VIEWPOINT

I must admit, I was a little taken aback when I heard that BDPCS Inc. defaulted on the down payment it was required to make for the 17 C-block pocket-phone licenses it won at auction. With more than $10 billion anted up to win licenses, I figured not all would go smoothly (this is the C-block auction after all), but I didn’t think problems would occur so quickly.

BDPCS came up $37 million short of its down payment requirement. The bidder blames a set of terrible circumstances, including what it says is a broken promise by U S West to help with interim funding through a bridge loan until BDPCS could go public.

Hmmm … BDPCS was the fourth largest winner in the auction, bidding $874 million, and yet it couldn’t come up with $37 million (relative pocket change for this auction). Granted, the company may have experienced some unusual circumstances and it does look like things went from bad to worse rather quickly.

Going public isn’t a new idea to gain financing, even in this new PCS industry. American Portable Telecom and Western Wireless have used IPOs to raise monies and NextWave reportedly is considering the option.

Still, IPOs are complex procedures and it puzzles me that a company that successfully bid on so many markets was betting on a successful stock offering as an integral part of its strategy. Talk about risky!

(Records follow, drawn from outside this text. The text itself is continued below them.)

O 3.165 5.533 23.808
O 8.414 5.518 23.813
O 3.16 9.035 23.817
O 8.409 9.019 23.818
O 0.719 2.033 23.872
O 5.968 2.027 23.867
O 0.725 5.533 23.867
O 5.972 5.527 23.863
O 0.718 9.035 23.873
O 5.967 9.026 23.87

A slab (Ce6Hf24O112Si24Zr2), relaxed in r2SCAN:
168
Lattice="10.5 0 0 0 10.5 0 0 0 29" pbc="T T F"
O 0.666 5.363 5.019
O 9.705 2.914 5.101
O 2.442 7.147 5.388
O 10.183 0.298 5.528
O 4.953 0.424 5.459
O 7.594 1.298 5.539
O 0.193 8.203 5.625
O 2.316 9.972 5.626
Si 10.303 4.247 5.834
Si 0.956 6.766 5.842
Si 9.18 1.547 5.877
O 4.221 5.457 5.867
O 5.508 2.968 5.995
Si 6.073 1.426 6.141
O 6.653 5.391 6.132
O 4.506 8.368 6.087
Si 0.749 9.684 6.091
Si 3.874 9.891 6.162
O 9.153 5.271 6.293
Si 3.725 6.947 6.324
Si 5.353 4.503 6.512
Si 7.882 5.614 7.138
O 0.578 3.699 7.156
O 0.909 6.389 7.441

Maybe it’s time to look at how the Federal Communications Commission determines bidding eligibility. The defaulted C-block licenses could be auctioned off again, and there are still the D- E- and F-block auctions to contend with.

One unsuccessful PCS bidder has suggested that instead of the FCC correlating deposits with how many pops a company can bid on, deposits be used to determine the dollar eligibility of the company. In other words, a bidder with a larger deposit could place higher bids, while companies with smaller deposits would be restricted.

No one predicted the bidding frenzy that took over the C-block auction. But with companies paying much more for C-block licenses than their A- and B-block counterparts did, “per-pop eligibility” rules don’t seem to be as important.

And at this point, I think it would be foolish to assume that prices for licenses in the D- E- and F-block auction would be lower than those previously paid. After all, there could be a slough of unsuccessful C-block bidders who may pin their PCS hopes on the 10-megahertz auctions.

In fact, I think it would be foolish to assume anything at all about any spectrum auctions.